Second, it demeans the power of Christ and the Holy Spirit within the Trinity. As complementarians, we understand complementing roles to be a reflection of the complementing roles within the Trinity. We affirm that while God the Father, the Son and Holy Spirit are the same in essence and divinity, there is within the Trinity a hierarchy in which Christ submits in everything to the Father and the Spirit is subjected to the Son's authority. If we are to follow this parallel through logically whilst assuming that male-female roles in the church and home are based on ability, we would then have to assume that the Father is more powerful and better suited to leadership than the Son, who is in turn more powerful and better suited to leadership than the Spirit. But the very beauty of Christ's submission to the point of death is that he was powerful enough to escape his death at any time. Satan tempted Christ to this very thing in the wilderness, urging him to throw off his self-sacrificing submission to the Father's will and seize kingship of the Earth by his own strength. In turn, we see that the Spirit is capable of great, awe-inspiring acts of healing, revival, and other miraculous events, but He chooses most often to work quietly away at our hearts, doing the humble and largely unseen work of rooting out sin in God's people. Thus I would argue that the roles within the Trinity-- and by parallel the roles within the church and family-- as not primarily based on ability, but on willing submission to God's redemptive purposes.

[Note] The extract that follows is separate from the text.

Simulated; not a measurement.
{"formula": "La2Au4ZnBi", "space_group": "P-3m1", "property": "Bader charges", "method": {"name": "r²SCAN, with Bader's analysis of the density", "program": "our DFT code", "known_error": "In our tests on over 100 crystals, our DFT code's and VASP's mean charges of an element differed by 0.01 e in the median, and by about 0.3 e at most, in perchlorates, where our DFT code's match a calculation with all the electrons."}, "notes": ["Sites are numbered by element in the order of the structure's list, and are given only where an element's atoms differ by 0.05 e or more.", "A Bader charge is not an oxidation state: in a salt it's usually smaller, and in an alloy it also counts how the atoms share the space.", "Our own script averages the atoms' charges, and gives any maximum of the density on a bond between two like atoms of a non-metal or metalloid to those atoms.", "Electrons between the atoms, as in an electride, count as an atom's unless the density has a maximum there.", "The values leave out spin–orbit coupling."], "structure": {"cell": {"a": 4.775, "c": 9.738}, "sites": [["La", "2d", "1/3", "2/3", 0.248], ["Au", "2d", "1/3", "2/3", 0.6276], ["Au", "2d", "1/3", "2/3", 0.9319], ["Zn", "1a", 0, 0, 0], ["Bi", "1b", 0, 0, 0.5]], "relaxed_in": "r²SCAN", "starting_structure": "a calculated one from the Open Quantum Materials Database"}, "values": {"mean_charges_e": {"La": 1.67, "Au": -0.89, "Zn": 0.33, "Bi": -0.13}, "charges_of_unlike_sites_e": {"Au1": -0.93, "Au2": -0.85}, "mean_basin_volumes_Å3": {"La": 21.8, "Au": 25.5, "Zn": 17.6, "Bi": 29.1}}, "ground_state": {"method": "r²SCAN", "program": "our DFT code", "energy_above_hull_meV_per_atom": 68, "magnetic_order": "none"}, "run_times": {"this_property": ["Our DFT code, r²SCAN single point with Bader charges (8 atoms, 540 k-points): 22 s on 4 vCPUs (AMD EPYC)."]}}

Thirdly, and perhaps most practically, if it were true that male-female roles were assigned based on intrinsic suitability, surely that would excuse anyone who deviated from this general norm from submitting to these roles? If we accept that men are generally more aggressive, competitive, authoritative, and logical and thus better suited to leadership, while women are generally more gentle, cooperative, supportive, and emotional and thus better suited to following, then wouldn't we need to logically allow the women with more leadership ability to use their God-given abilities in a Sunday service, or let more passive, suggestible men let their wives take over in providing direction to their families? After all, if God assigns the roles based on what we're naturally good at, that would show that He wants us to do the things we're naturally good at. The logical outcome of an ability-based role distinction seems to me to be functional egalitarianism.

In the past, many arguments for male leadership in the church included false affirmations of women's emotional hysteria, inferior intelligence, and less discerning minds. Today, let us not be the generation of the church who seeks to root God's assigned role distinction in women's inability to lead. It will make us look foolish in the eyes of anyone who has ever seen a woman competent in leadership, and ultimately it will not lend strength to our position.

*Which, for example, tells us that men and women are much more neurologically similar than they are different, and that our hormonal differences grow more or less pronounced in direct relation to how pronounced the difference in our activities are.